The League of Nations gave Britain the Mandate to provide a homeland for the Jews, but Britain peeled off 75% of that land to create the state of Jordan for the Palestinians.
World War II
Reeling from the excesses of the Treaty of Versailles, the people of Germany rallied behind Adolf Hitler in a quest to reestablish themselves. In 1938 Hitler annexed his native Austria and through deceits and intimidation succeeded in annexing Sudetenland, the strategic part of Czechoslovakia. Britain and France abrogated their commitments to defend it, convinced that the appeasement would bring "peace in our time." But the rest of Czechoslovakia was then quickly overrun, and the subsequent invasion of Poland in September 1939 forced Britain and France, who had also promised to protect it, to declare war on Germany. World War II began.

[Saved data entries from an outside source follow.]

DFT-HSE06 gives aluminum at the boron position (AlB) in orthorhombic ruthenium diboride (1 in 16) (remark: doubtful: it includes the strain energy of another functional's geometry) a substitution energy of 1.98 eV.
DFT (LDA) gives the (010) surface of K2CdO2 (space group Pbcn) (6.1 Å film) (remark: doubtful: the cells may differ in a second way, such as a distortion that only some of them made, so their differences needn't come from the stated change) a calculated band gap of 0.97 eV.
DFT-PBEsol gives zirconium at the indium position (ZrIn) in chalcopyrite copper indium telluride (1 in 10) (remark: doubtful: the moment doesn't fit the electron count, so bands are partly filled on this k-mesh) a calculated widest gap near the Fermi level of 0.285 eV and a calculated gap between filled and empty levels of 0.000 eV. Experimentally, undoped CuInTe2 (I-42d) has a band gap of 0.96 eV (approximate).
DFT-PBEsol predicts that Li substituting for Mn in Mn2Co5Ni (space group I4/mmm) (1 in 8) (remark: doubtful: it relaxed to a cell whose proportions differ from the given one's by over 8%) has a density of states within about 0.4 eV of the Fermi level of 1.357 states/eV per atom, a spin polarisation near the Fermi level of -46.29 %, a net spin moment of the cell of 0.137 μB and a largest spin moment on one atom of 2.453 μB.
r2SCAN+rVV10 predicts that S substituting for Cl (site 1 of 6) in KTcCl3 (space group Cc) (1 in 24) has a net spin moment of the cell of 1 μB and a largest spin moment on one atom of 0.430 μB.
rVV10 predicts that F substituting for O (site 4 of 6) in VO3 (space group C2/m) (1 in 24) has a lattice constant a of 11.73 Å, a lattice constant b of 3.664 Å, a lattice constant c of 10.46 Å, a mean distance from the doped site to its 3 nearest neighbours of 2.118 Å and a change in volume per atom of 0.466 %.
BEEF-vdW gives Pd2NiTe6 (space group P-31m) a volume of 25.5 Å³ per atom.
DFT-r2SCAN predicts that the (100) surface of Sr2ZnNAs (space group P21/m) (19.5 Å film) has a surface energy of 0.64 J/m².
DFT-HSE06 gives a neutral Sr vacancy in SrPdSb (space group I41md) (30-atom cell, from the pure elements) (remark: doubtful: it includes the strain energy of another functional's geometry) a defect formation energy of 4.16 eV.
DFT-r2SCAN predicts that Cu$_{2}$AsO$_{4}$ (space group I4$_{1}$/amd) has a density of states within about 0.4 eV of the Fermi level of 0.297 states/eV per atom, a spin polarisation near the Fermi level of -99.01 % and a largest spin moment on one atom of 0.391 μB.
PET-OMat-S (machine-learned potential) gives B19 NbPt(100) surface (9.2 Å film) a surface energy of 1.90 J/m².
HLE16 gives nitrogen at the oxygen position (NO) (2-fold site) in NaBiHf$_{2}$O$_{6}$ (space group R3) (1 in 18) a net spin moment of the cell of 1.008 μB.
DFT-r2SCAN predicts that a neutral vacant selenium site (VSe) (next to 3 In) in a sheet of InSe$_{2}$ (24-atom cell) has a calculated widest gap near the Fermi level of 0.353 eV and a calculated gap between filled and empty levels of 0.000 eV.
EAM (force field) predicts that Ta5W4Pd (space group P4/mmm) (remark: without LO-TO splitting) has a top optical phonon of 175 cm⁻¹.
PET-MAD-S 1.6 (machine-learned potential) gives La$_{2}$Au$_{3}$GaAl$_{4}$ (space group P$\bar{4}$m2) a bulk modulus of 94 GPa.
PET-MAD-S 1.6+D3(BJ) (machine-learned potential) predicts that ordered K$_{0.5}$Rb$_{1.5}$GeI$_{4}$ (space group Amm2) has a highest zone-centre vibration of the computed cell of 152.6 cm⁻¹.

Later that month the Soviet Union invaded Poland from the east, and Poland was then partitioned between Germany and the Soviet Union. The Soviet Union attacked Finland in the winter of 1939-40 and annexed the Baltic States and northern Romania. Germany went on to conquer Yugoslavia and Greece and launched the invasion of the USSR in 1941. Nazi Germany was at the peak of its power, with most of Europe under the control of Germany and its allies. In the USSR, Hitler's troops at first made rapid progress, advancing to the gates of Moscow and Leningrad, but the invasion turned into a war of attrition in which the German army was gradually ground down by the reviving Soviet Union. (Hitler learned the same lesson Napoleon had experienced earlier by not recognizing the "defense in depth" heritage of the ancient Scythians, the forebears of the Russians.)
The end of World War II saw Germany dramatically reduced in size and divided into East and West. Meanwhile the USSR gained Estonia, Latvia, Lithuania and Ukraine, and occupied northern East Prussia, including Konigsburg (Kaliningrad). Much of Eastern Europe effectively became an extension of a massively expanded Soviet Empire. The Soviet Bloc also created a buffer zone between the USSR and the rest of Western Europe.

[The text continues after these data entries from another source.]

amorphous HfO2 between TiN(001) electrodes with 5.2 more O per nm², O atom (bonded to 1 Al at 1.90 Å, 1 Ti at 1.92 Å and 1 Hf at 2.09 Å; bonded to the added Al; 1.5 Å into the amorphous HfO2 from the electrode's outer plane) at Al on N's site (0.7 Å outside the electrode's outer plane) in a stack
functional: r2SCAN ΔSCF
remark: atoms' shifts narrowly missed their lab check; one small model of the interface; the stack has a lower, rebuilt form; includes a wider rearrangement of the stack; atoms move off their sites; the shift's zero is unsure by a few tenths of an eV
E_B(O 1s) − ⟨E_B⟩(O 1s in defect-free amorphous HfO2, 3–5.5 Å from the metal): 0.18 eV

glassy In2O3, O atom (bonded to 3 In; 3.55 Å from the defect) at interstitial H (charge -1; as H on metal; nearest metals In at 2.0 Å, In at 2.0 Å, In at 2.6 Å, In at 2.8 Å and In at 3.4 Å)
functional: HSE06 on r2SCAN geometries
remark: such values missed their lab check; a learned potential made the glass; usually not the lowest form at this charge
NQCC C_Q for ¹⁷O: 4.65 MHz

anosovite-type tantalum(V) nitride, H interstitial
functional: HSE06
nearest-neighbour H–N distance, charge state +1: 1.04 Å

a free-standing (100) film of 2 cation layers cut from cubic (Fm-3m) HfO2, bare, held to its symmetry
functional: one-shot HSE06 on r2SCAN+rVV10 orbitals and geometries
remark: not checked against measurements; keeps its phase only while its symmetry is held; the k-mesh can miss a band edge
mean electron affinity χ of the two faces, referenced to the bulk conduction band minimum: 3.93 eV

the gas-phase dissociation SnF2(OH) → SnF(OH) + F
functional: ωB97M-V//ωB97X-D3(BJ)
remark: not checked against measurements
BDE at 0 K: 2.68 eV

56° asymmetrical (-1 1 -10)//(1 0 1) boundary in C11b-structured MoSi2
functional: r2SCAN
excess volume per unit area: 0.41 Å
shortest Si-Si contact: 2.27 Å
shortest Si-Mo contact: 2.44 Å
shortest Mo-Mo contact: 3.02 Å

NH2/H-terminated AlN(10-10) (one NH2 on each surface Al, one H on each surface N), band of the Al-N stretch of NH2 bonded to Al (mixed with the motion of the slab's own bonds; 2 modes per cell) at the reacting site before the step N-H* + Hf(NEtMe)4 → N-Hf(NEtMe)3* + HNEtMe, lateral cell size 0.9 nm²
functional: PBEsol
remark: not checked against measurements; rough, from few k-points
integrated IR absorption intensity per cell, summed over both in-plane polarisations: 19 km/mol

amorphous SiO2 with 4.1 OH per nm², N atom (in C12H31MoN4; bonded to H, 2 C and Mo) of reacted Mo(NtBu)2(NMe2)2 (turned into C12H31MoN4 (with H from the slab, on O)), coverage 0.34 per nm²
functional: r2SCAN+rVV10
remark: one small patch, and a learned potential made the glass; the surface is metastable, as it has a lower form; other products may be lower
d_N-H: 1.02 Å
smallest bond length d(N–C): 1.47 Å
largest bond length d(N–C): 1.48 Å
d_N-Mo: 2.35 Å
height z (z = 0 at the top heavy atom of the adsorbate-free surface): -0.4 Å

amorphous Al2O3 with 7.2 OH per nm², (tert-butyl)(dimethylamino)dimethylsilane adsorbed, 1.11 nm² cell
functional: r2SCAN+rVV10
remark: not checked against measurements; one patch of a glass that a learned potential made; the slab has a lower form
energy of molecular adsorption, with negative values meaning bound: -1.08 eV

rhombohedral indium gallium zinc oxide (R3m), La-for-Zn substitution, ordered structure, +1 charge state
functional: PBEsol
remark: its small supercell probably lowers the symmetry
minimum principal value of the onsite force-constant tensor Φ_ii of the lanthanum atom: 13.7 eV/Å²
on-site force constant of La along the intermediate principal axis: 13.7 eV/Å²
maximum principal value of the onsite force-constant tensor Φ_ii of the lanthanum atom: 21.1 eV/Å²

host O atom near the interface of a-Al2O3 on a-InGaZn4O7, 1.3 Å into the amorphous Al2O3 from interface 2, total charge +1, reaction: O-H → H on another O, sought towards the channel's middle
functional: HISS
remark: one path at one site in one model; the reactants have a lower arrangement; not checked against measurements
forward barrier height: 0.28 eV

Si vacancy near the SiO2/4H-SiC interface, with SiO2 on both polar faces, 6.4 Å into the 4H-SiC from interface 2, the C face, (000-1), of 4H-SiC against SiO2, at a site bonded to 4 C, Fermi level at the VBM of 4H-SiC, against Si
functional: HISS
remark: one site in one model; the defect moves or rebonds away from this site; a broken-symmetry spin state; not checked against measurements
ΔE_f, charge state 0: 7.99 eV

ligand exchange between [TeOF4(OH)]⁻ and HF yielding [TeOF5]⁻ and H2O in aqueous solution
functional: PBE0-D3(BJ)/SMD//B3LYP-D4 with 12 explicit outer waters
remark: not checked against measurements, and ωB97M-V/SMD's mean absolute error on binding constants is 1.8 log units
log K at 25 °C: -4.8

ScCu4Sn (F-43m), r2SCAN structure
functional: r2SCAN + Boltzmann transport with a constant mean free path
remark: this method missed its lab check; the lattice has imaginary phonons at 295 K in one or more functionals
apparent carrier concentration from the magnitude of the mean Hall coefficient at 295 K: 2.71 ×10²² cm⁻³
295 K Hall mobility per nm of MFP: 1.85 cm²/Vs

electron-impact cracking of IrF3Cl gas to IrF3⁺ + Cl + 2e⁻
functional: CCSD(T)//ωB97X-D3(BJ)
remark: not checked against measurements; includes a large, rough spin-orbit shift; a ground state's spin is unsure
thermochemical onset at 0 K: 13.66 eV

gas-phase bond cleavage in SbOBr3⁻ yielding SbOBr2 + Br⁻
functional: ωB97M-V//ωB97X-D3(BJ)
remark: not checked against measurements
energy change on dissociation at 0 K: 1.99 eV

AlHCl2* → AlHCl* + Cl* on Co(0001)
functional: optB88-vdW//rev-vdW-DF2
remark: this method puts whole depositions too far uphill; a bond is so stretched that an adsorbate may be little more than its pieces
energy of reaction with all species adsorbed separately: -0.04 eV

C (Fd-3m), in uniaxial strain normal to (111), lateral lattice held
functional: r2SCAN
length of the most stretched C–C bond at 0% tensile strain: 1.541 Å
length of the most stretched C–C bond at 1.2% tensile strain: 1.559 Å
length of the most stretched C–C bond at 3% tensile strain: 1.588 Å
length of the most stretched C–C bond at 6% tensile strain: 1.641 Å
length of the most stretched C–C bond at 9% tensile strain: 1.702 Å
length of the most stretched C–C bond at 12% tensile strain: 1.774 Å

surface reaction CH2NH_ads → CH2_ads + NH_ads at the Ni/Si-terminated (111) surface of NiSi
functional: r2SCAN+rVV10//rev-vdW-DF2
remark: not checked against measurements
energy of reaction with all species adsorbed separately: -0.43 eV

gas-phase reaction GaMe2(OMe) → GaMe(OMe) + Me
functional: a collision-limit estimate on ωB97M(2)//PBE0-D3(BJ)
remark: not checked against measurements
upper-bound log10 k(p→∞) at 200 °C, with k in s⁻¹: -16.8
upper-bound log10 k(p→∞) at 300 °C, with k in s⁻¹: -10.7
upper-bound log10 k(p→∞) at 400 °C, with k in s⁻¹: -6.4

beta-gallium oxide, N interstitial, charge +1, spin 1, about Cs symmetry, nucleus: O with 3 Ga at 1.84 to 1.94 Å, 3.4 Å from the atom with the most spin, mean of 2 alike
functional: r2SCAN on HSE06 geometries
nuclear quadrupole coupling constant of ¹⁷O: 5.57 MHz
spin-up minus spin-down electron count in the atom's Voronoi cell: 0.019 electrons

Si(110):H, one H on each top Si atom, after substituting Cl for 7.2 H per nm², reaction H(surface) + 1/2 Cl2(g) → Cl(surface) + 1/2 H2(g), lateral cell area of 1.25 nm²
functional: HSE06//r2SCAN+rVV10
remark: r2SCAN+rVV10 missed its lab check on metals
mean differential reaction energy over the range from zero to this coverage: -1.45 eV

the gas-phase dissociation ReO2Me⁻ → Re(O)Me⁻ + O
functional: ωB97M-V//ωB97X-D3(BJ)
remark: not checked against measurements; a ground state's spin is unsure
energy change on dissociation at 0 K: 7.77 eV

lone Sn ad-atom directly on TiN(100), with no layer in between
functional: RPBE
remark: the same calculation in r2SCAN+rVV10 missed its lab check on barriers; the program warned about an electronic state
minimum activation energy for surface diffusion by hopping: 0.624 eV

In April 1949, the North Atlantic Treaty Organization (NATO) was formed by 10 Western European states, the U.S. and Canada to provide a military framework for cooperation in the face of what was seen as a common enemy. Relations between the West and the Soviet Union were plunged into the freeze known as "the Cold War."
World War II had left Europe scarred with deep ruins and despair. Many leaders realized that they could never let that happen again. However, numerous attempts at alliances and treaties were attempted, but doomed to failure. The roots of the tensions ran too deep.